Fact #1
Both franchise small businesses and large franchise brands are harmed by the Joint Employer Rule. Businesses of all sizes are now exposed to unlimited and unpredictable joint employer liability. For large businesses, the frequency of joint employer litigation has swelled, and franchise small businesses are facing more operational and legal costs, decreased business values, less compliance assistance from franchisors, less growth and fewer opportunities to create jobs. In fact, joint employer lawsuits have increased by more than 93% from the time of the first major joint employer suit until now.
Fact #2
Joint employer liability comes at a high cost to large and small businesses alike, and these costs are rising. A new economic analysis shows that an expanded joint employer standard has cost franchise businesses $33.3 billion per year, resulted in 376,000 lost job opportunities, and led to 93% more lawsuits.
Fact #3
The standard underwent a major change following a 2015 ruling by the National Labor Relations Board (NLRB). After the Browning-Ferris Industries (BFI) decision, the criteria for joint employer status expanded to include any exercise of indirect, potential, or even reserved control over the practices of another business and its employees. This decision by the NLRB is an unprecedented reinterpretation of what it means to be in a joint employer relationship. Now, this new standard covers nearly all private sector businesses and their employees, and the nebulous “indirect” and “reserved” control doctrines have the potential to impact the operations of all businesses, large and small.
Fact #4
The vague and unlimited language of the new joint employer test ensures that no contractual relationship is safe from a joint employer finding. For three decades, the “direct” and “immediate” control was a test that gave clarity to businesses. Today, any business that has direct, indirect or even reserved yet unexercised control, could run afoul of such unlimited joint employer liability. For franchise brands, this uncertainty and limitless liability makes it more difficult if not impossible to provide the necessary support to their franchisees.
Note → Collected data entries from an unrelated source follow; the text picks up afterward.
| Formula | Symmetry | System | Functional | Remark | Result |
|---|---|---|---|---|---|
| gas-phase dissociative ionization e⁻ + AsH2(NEtMe) → AsH(NEtMe)⁺ + H + 2 e⁻ | - | - | B2GP-PLYP-D3(BJ)//ωB97X-D3(BJ) | not checked against measurements | E$_{th}$ (thermochemical, 0 K) 9.31 eV |
| hydroxylated m-HfO$_2$($\bar{1}$11) with terminal and bridging OH coverages of 2.3 and 2.3 nm⁻² | - | surface Hf atom (bonded to 6 O, and to C of the adsorbate; 1.5 Å below the adsorbate-free surface's top heavy atom; one of 2 alike) beside intact adsorbed MgCp2, surface coverage 0.76 nm⁻² | HSE06 ΔSCF on r2SCAN+rVV10 geometries | its lab check passed, but had no case like this; partly dissociated, with a bond stretched by over 18%; its calibration, in a metal, may not carry over; less sure for a transition metal in a compound | binding energy E$_b$ of the hafnium 4f7/2 level with respect to the vacuum level of the surface without adsorbates (calibrated to one measured line) 21.32 eV |
| N on O's site in amorphous In-Ga oxide (In:Ga = 1:1) | - | at an O site originally bonded to Ga at 1.82 Å, Ga at 2.01 Å, In at 2.16 Å, In at 2.20 Å, Fermi level at the conduction band minimum, against ½N2 and ½O2 | DD-PBE0 | a learned potential made the glass; not checked against measurements, and a related check on crystals missed; a single hole may be bound too weakly; one site in one model | E$_{form}$, charge state 0 4.80 eV |
| the gas-phase dissociative ionization e⁻ + VO(OiPr)2 → VO(OiPr) + OiPr⁺ (rearranged) + 2 e⁻ | - | - | r2SCAN-D4//ωB97X-D3(BJ) | not checked against measurements | E$_{th}$ (thermochemical, 0 K) 10.40 eV |
| Si(nPr)Cl3 adsorbed on bare Cu2O(111) | - | molecular adsorption, coverage 0.81 nm⁻² | r2SCAN+rVV10 | at best metastable, as a reacted form is lower in r2SCAN+rVV10 | surface distortion energy 0.22 eV; ΔE$_{def}$ of the adsorbate 0.08 eV; ΔE$_{int}$ of the deformed adsorbate and slab -1.39 eV; nonlocal dispersion contribution to the adsorption energy -0.52 eV |
| amorphous-phase InGaZnO$_4$ | - | In atom (bonded to 6 O; 3.26 Å from the defect) at interstitial H (charge -1; as a hydroxyl; nearest metals Ga at 2.3 Å, In at 2.8 Å, In at 2.9 Å, In at 3.2 Å and In at 3.3 Å) | LAK on r2SCAN geometries | such values missed their lab check, which had only other elements; a learned potential made the glass; it may ionize in a larger cell; metals trap two of the electrons, and in HSE06 such forms are almost never as stable as charge +1 | C_Q(¹¹⁵In) -141 MHz |
| the reaction Ti(N(CH3)2)2Cl2* → Ti(CH3NCH2)(N(CH3)2)Cl2* + H* on Si-terminated C54-TiSi2(111) | - | - | optB88-vdW//rev-vdW-DF2 | the same calculation in rev-vdW-DF2 missed its lab check; the barrier may be too low, as DFT didn't follow the whole path | E$_a$ from the adsorbed reactant 1.37 eV; saddle-point energy with respect to the gaseous reactant -0.46 eV |
| gas-phase electron-impact dissociative ionization ZnH + e⁻ → Zn⁺ + H + 2e⁻ | - | - | ωB97M-V//ωB97X-D3(BJ) | not checked against measurements | E$_{th}$ (thermochemical, 0 K) 10.33 eV |
| Al(CH3)3 on Si(110) with every top-layer Si atom capped by one H | - | molecular adsorption, coverage 0.80 nm⁻² | CCSD(T)-corrected RPA+rSE//r2SCAN+rVV10 | not checked against measurements; counts from the monomer, though the vapour can be largely dimers | binding energy to the surface (negative if bound) -0.41 eV |
| orthorhombic V$_3$PN | Cmcm | (111) surface orientation, [1$\bar{1}$0] transport direction, no grain boundaries, purely diffuse surface scattering | r2SCAN + a Boltzmann size-effect model | not checked against measurements; its bulk resistivity comes from a calculation that missed its lab check; the mean free path is too short for Boltzmann transport to be reliable | film resistivity ρ at t = 5 nm, T = 295 K 110 μΩ cm; film resistivity ρ at t = 10 nm, T = 295 K 99.8 μΩ cm; film resistivity ρ at t = 20 nm, T = 295 K 94.9 μΩ cm |
| gaseous trifluoromethane (CHF3) | - | C atom (bonded to H and 3 F), molecule in vacuo | RPBE ΔSCF on r2SCAN+rVV10 geometries | - | C 1s ionization potential (IP, relative to vacuum, aligned to one experimental line) 298.72 eV; C 1s binding energy shift relative to C bonded to 4 H in gas-phase CH$_4$ 7.88 eV |
| the reaction RhCl(PF3)* → RhCl* + PF3* on Rh(211) | - | - | r2SCAN+rVV10//rev-vdW-DF2 | the same calculation in rev-vdW-DF2 missed its lab check; the slab's lower magnetic state isn't used | E$_a$ from the adsorbed reactant 0.17 eV |
| cubic nickel monoaluminide (NiAl) | Pm$\bar{3}$m | step running along the [1$\bar{1}$0] direction on the (110) facet, stepped (2 2 $\bar{1}$) surface, 5.7 Å terraces separated by unreconstructed monolayer-high steps, edge termination favored by PBEsol at the middle of the chemical potential range, least coordinated site Al with 7 neighbors, 0.5 Al atoms per period above the bulk-plus-terrace count, evaluated for the Al atom having 7 neighbors in a 2.98 Å radius | DFT-PBEsol | - | outward relaxation perpendicular to the vicinal surface relative to the bulk-terminated position -0.11 Å; average bond length change relative to bulk -1.4 % |
| amorphous SiO2 with 4.1 Si-CH3 per nm² | - | C atom (in C2H6Ga; bonded to 3 H and Ga; one of 2 alike) of reacted GaMe3 (split into C2H6Ga (on O) and CH3 (on Si)), coverage 0.69 per nm² | PBEsol ΔSCF on r2SCAN+rVV10 geometries | not checked against measurements; one small patch, and a learned potential made the glass; other products may be lower | C 1s core-level shift relative to C bonded to 3 H and Ga in gas-phase GaMe3 -0.24 eV |
| P2O5-SiO2 glass with an atomic ratio Si:P of 8:1 (model composition Si$_{32}$P$_4$O$_{74}$) | - | reaction P-O + H2O → P-OH + H-O of one molecule with one P-O bond, on average for 3 bonds taken as representative | r2SCAN+rVV10 | this method missed its lab check on reaction energies; the glass is a bond-switching model | energy change on reaction, starting from the free gas and the gas-free glass (negative when favoured) 0.09 eV |
| dissociative electron attachment to gas-phase HfCl$_2$(NH$_2$) producing HfCl$_2$⁻ and NH$_2$ | - | - | PBE0-D3(BJ)//ωB97X-D3(BJ) | not checked against measurements | E$_{th}$ (thermochemical, 0 K) 3.29 eV |
| CH$_3$NH adsorbed on the Mo (321) facet | - | - | rev-vdW-DF2 | - | q$_{Bader}$(ads) -0.50 e; work function change upon adsorption at one adsorbate per 1.11 nm² -0.38 eV; ω$_{max}$ of the adsorbate (harmonic) 3339 cm⁻¹ |
| the reaction Ru(EtCp)2* + H* → Ru(EtCp)* + EtCpH* on Al-terminated RuAl(100) | - | EtCpH: 1-ethylcyclopentadiene | rev-vdW-DF2 | this method missed its lab check; only an estimate, as no saddle converged | activation energy relative to the separately adsorbed reactants 2.28 eV |
| gas-phase reaction Al(OAc)3 → Al(OAc)2 + OAc | - | - | a collision-limit estimate on r2SCAN-D4//PBE0-D3(BJ) | not checked against measurements | log10 k$_∞$ (s⁻¹), upper bound, 200 °C -39.6; log10 k$_∞$ (s⁻¹), upper bound, 300 °C -29.1; log10 k$_∞$ (s⁻¹), upper bound, 400 °C -21.8 |
| FSG (SiOF) with 7 at.% F (modeled as Si$_{36}$F$_8$O$_{68}$) | - | reaction Si-O + HF → Si-F + H-O of one molecule with one Si-O bond, at one 1.63 Å bond picked for a low product, with the attacked Si bonded to 4 O, and the leaving O to 2 Si at an angle of 123° to the bond, with the molecule beside it, before it reacts | r2SCAN+rVV10 | the glass is a bond-switching model | net Bader charge of the silicon atom under attack 3.26 e; net atomic charge of the leaving O from Bader analysis -1.63 e; Bader effective charge of the F atom originating from the molecule -0.80 e; QTAIM charge of the transferred H atom 0.76 e |
| Ti(CH3CH(CH3)OH)(CH3CH(CH3)O)3(NH) adsorbed on N/Ti-terminated TiN(100) | - | - | rev-vdW-DF2 | this method missed its lab check | E$_{form}$ (ref. Ti(s), CH$_4$(g), H$_2$O(g), NH$_3$(g), H$_2$(g)) 0.95 eV |
| the reaction SiF2I2* → SiF2I* + I* on Ru/Si-terminated CsCl-type RuSi(110) | - | - | rev-vdW-DF2 | it probably has a faster way to split | d(Si–I) at the transition state for the bond being cleaved 2.98 Å; magnitude of the imaginary vibrational wavenumber at the saddle point, slab kept rigid 51 cm⁻¹; q$_{ads}$(TS), net Bader charge -0.31 e; ZPE difference between transition state and initial state -0.04 eV |
| a-HfO$_2$ between two TiN(001) contacts | - | O atom (bonded to 3 Hf at 2.01 to 2.27 Å; 1.7 Å from the defect's centre; 3.5 Å into the amorphous HfO2 from the electrode's outer plane) at an O vacancy (2.0 Å into the amorphous HfO2 from the electrode's outer plane) in a stack | LAK ΔSCF on r2SCAN geometries | atoms' shifts narrowly missed their lab check; one small model of the interface; the stack has a lower, rebuilt form; the shift's zero is unsure by a few tenths of an eV | O 1s binding energy shift with respect to the average in defect-free amorphous HfO$_2$ at 3–5.5 Å from the metal -0.04 eV |
| vitreous TiO$_2$ | - | one H2 molecule, most favorable site in one cell, center to nearest glass atom 2.57 Å before insertion, shortest contact after insertion 2.33 Å for H–O | r2SCAN+rVV10 | not checked against measurements; a learned potential made the glass | solution energy E$_{sol}$ (gas-phase reference, negative = bound) -0.01 eV; zero-point energy correction to the solution energy 0.10 eV |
Simulation summary

With r2SCAN, we obtain for BaNi7Al8 (R3m) (no spin) a density of 5.36 g/cm3, an atomisation energy per atom of 4.52 eV atom⁻¹ and a density of states at the Fermi energy of 0.486 per eV per atom.
With r2SCAN, we obtain for TlSr₂La₄Hf₁₀Se₆S₂₀ (C2/m) a density of 5.82 g/cm3, an energy above the lowest-energy combination of other phases of 1 meV atom⁻¹, an atomisation energy per atom of 5.66 eV atom⁻¹ and a density of states at the Fermi energy of 0.27 per eV per atom.
Calculations on LiZnSnSbO₆ (R3) with r2SCAN+rVV10 yield a density of 6.11 g/cm3, an energy above the lowest-energy combination of other phases of 50 meV atom⁻¹ and an atomisation energy per atom of 4.49 eV atom⁻¹.
Calculations on RhTiVO₆ (P4₂nm) with r2SCAN+U yield a density of 5.37 g/cm3 and an energy above the lowest-energy combination of other phases of 36 meV atom⁻¹.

In fact, economic research suggests that nearly all franchise brands or franchise owners have seen a decrease in the support offered by brands to businesses.
Fact #5
New polling from Morning Consult shows that 7 out of 10 Americans support government policies that promote local ownership of stores and restaurants. Additionally, 73% of Americans believe that the individual who owns and operates a franchise business should have control over managing his or her employees. It’s no surprise, then, that 69% of Americans say it’s important for policymakers to change the joint employer standard so national brands and franchise owners can better work together.
Fact #6
In fact, December’s D.C. Circuit Court of Appeals ruling on the Browning-Ferris case increases the need for rulemaking. By remanding the case back to the NLRB, the decision emphasizes the need for clear, concise rulemaking that defines the nature of the business relationships inherent in franchising.